Expectations. People react to bad news such as this in all sorts of ways, so it’s not a good idea to go into the meeting with any fixed expectations on how they will take it. Shock, grief, disbelief or simply stunned silence are all common ways to respond when confronted with the news that a loved one is dying.
Encouragement. Try to make them feel as comfortable as possible by inviting questions or reactions. Because many people still feel death is a highly taboo subject, they may clam up or become uncomfortable around you. Reassure them that the news hasn’t affected your relationship by eliciting their input.

After

Privacy. Consider whether you’re comfortable with the person you’re telling communicating the news to others. In some cases, it may ease the burden you; in others, it might be something you wish to do yourself. However, talking it over with others is a natural reaction, so if you’d prefer they kept their discretion, be sure to tell them.

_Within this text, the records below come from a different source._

Relaxed structures: NiSi2

One point defect at a time was put into strained NiSi2: Si vacancy; Ni-on-Si antisite; C interstitial. The perfect cell has 24 atoms. Its lattice was held, and the atoms relaxed.

NiSi2 (I4/mcm), under +0.8% of biaxial strain in the (001) plane, relaxed in PBEsol:
{"group": "I4/mcm", "cell": {"a": 5.552, "c": 4.809}, "sites": [["Ni", "4a", 0, 0, 0.25], ["Si", "8h", 0.1553, 0.3447, 0]]}

A neutral Si vacancy in NiSi2 (I4/mcm), under +0.8% of biaxial strain in the (001) plane, 24-atom cell, relaxed in PBEsol:
{"group": "Imm2", "cell": {"a": 7.851, "b": 9.617, "c": 7.851}, "sites": [["Ni", "8e", 0.2362, 0.3717, 0.7592], ["Ni", "8e", 0.2477, 0.3754, 0.2436], ["Si", "2a", 0, 0, 0.8316], ["Si", "2b", 0, 0.5, 0.16], ["Si", "2b", 0, 0.5, 0.8547], ["Si", "4c", 0.1537, 0, 0.4902], ["Si", "4c", 0.161, 0.5, 0.5066], ["Si", "4d", 0, 0.2347, 0.3381], ["Si", "4d", 0, 0.2498, 0.649], ["Si", "8e", 0.1531, 0.2305, 0.0049]]}

A neutral Ni-on-Si antisite in NiSi2 (I4/mcm), under +0.8% of biaxial strain in the (001) plane, 24-atom cell, relaxed in PBEsol:
{"group": "Imm2", "cell": {"a": 7.851, "b": 9.617, "c": 7.851}, "sites": [["Ni", "2a", 0, 0, 0.1285], ["Ni", "8e", 0.2379, 0.3723, 0.7591], ["Ni", "8e", 0.2474, 0.3752, 0.2456], ["Si", "2a", 0, 0, 0.8365], ["Si", "2b", 0, 0.5, 0.1594], ["Si", "2b", 0, 0.5, 0.8529], ["Si", "4c", 0.1546, 0, 0.4926], ["Si", "4c", 0.1644, 0.5, 0.5062], ["Si", "4d", 0, 0.2352, 0.3395], ["Si", "4d", 0, 0.2498, 0.6515], ["Si", "8e", 0.1527, 0.2317, 0.006]]}

A neutral C interstitial in NiSi2 (I4/mcm), under +0.8% of biaxial strain in the (001) plane, 24-atom cell, relaxed in PBEsol:
{"group": "I-4m2", "cell": {"a": 7.851, "c": 9.617}, "sites": [["C", "2a", 0, 0, 0], ["Ni", "8g", 0.2242, 0.2242, 0.5], ["Ni", "8h", 0.2492, 0.2508, 0.25], ["Si", "8i", 0, 0.1498, 0.6476], ["Si", "8i", 0, 0.1963, 0.1088], ["Si", "8i", 0, 0.3429, 0.3729], ["Si", "8i", 0, 0.3475, 0.8747]]}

Creating a network. If you do wish to break the news individually, it’s a good idea to inform people about who already knows, so that they can reach out to others and share their feelings. In this way, you can create a community of support which can not only be incredibly helpful to you in this difficult time, but others as well.
• Maintaining contact. After communicating the news, some people may feel an urge to shy away from the world, including those they love the most. While this is perfectly understandable in small doses, avoid isolating yourself for prolonged periods. Your friends and family are capable of helping you and will certainly want to – so let them.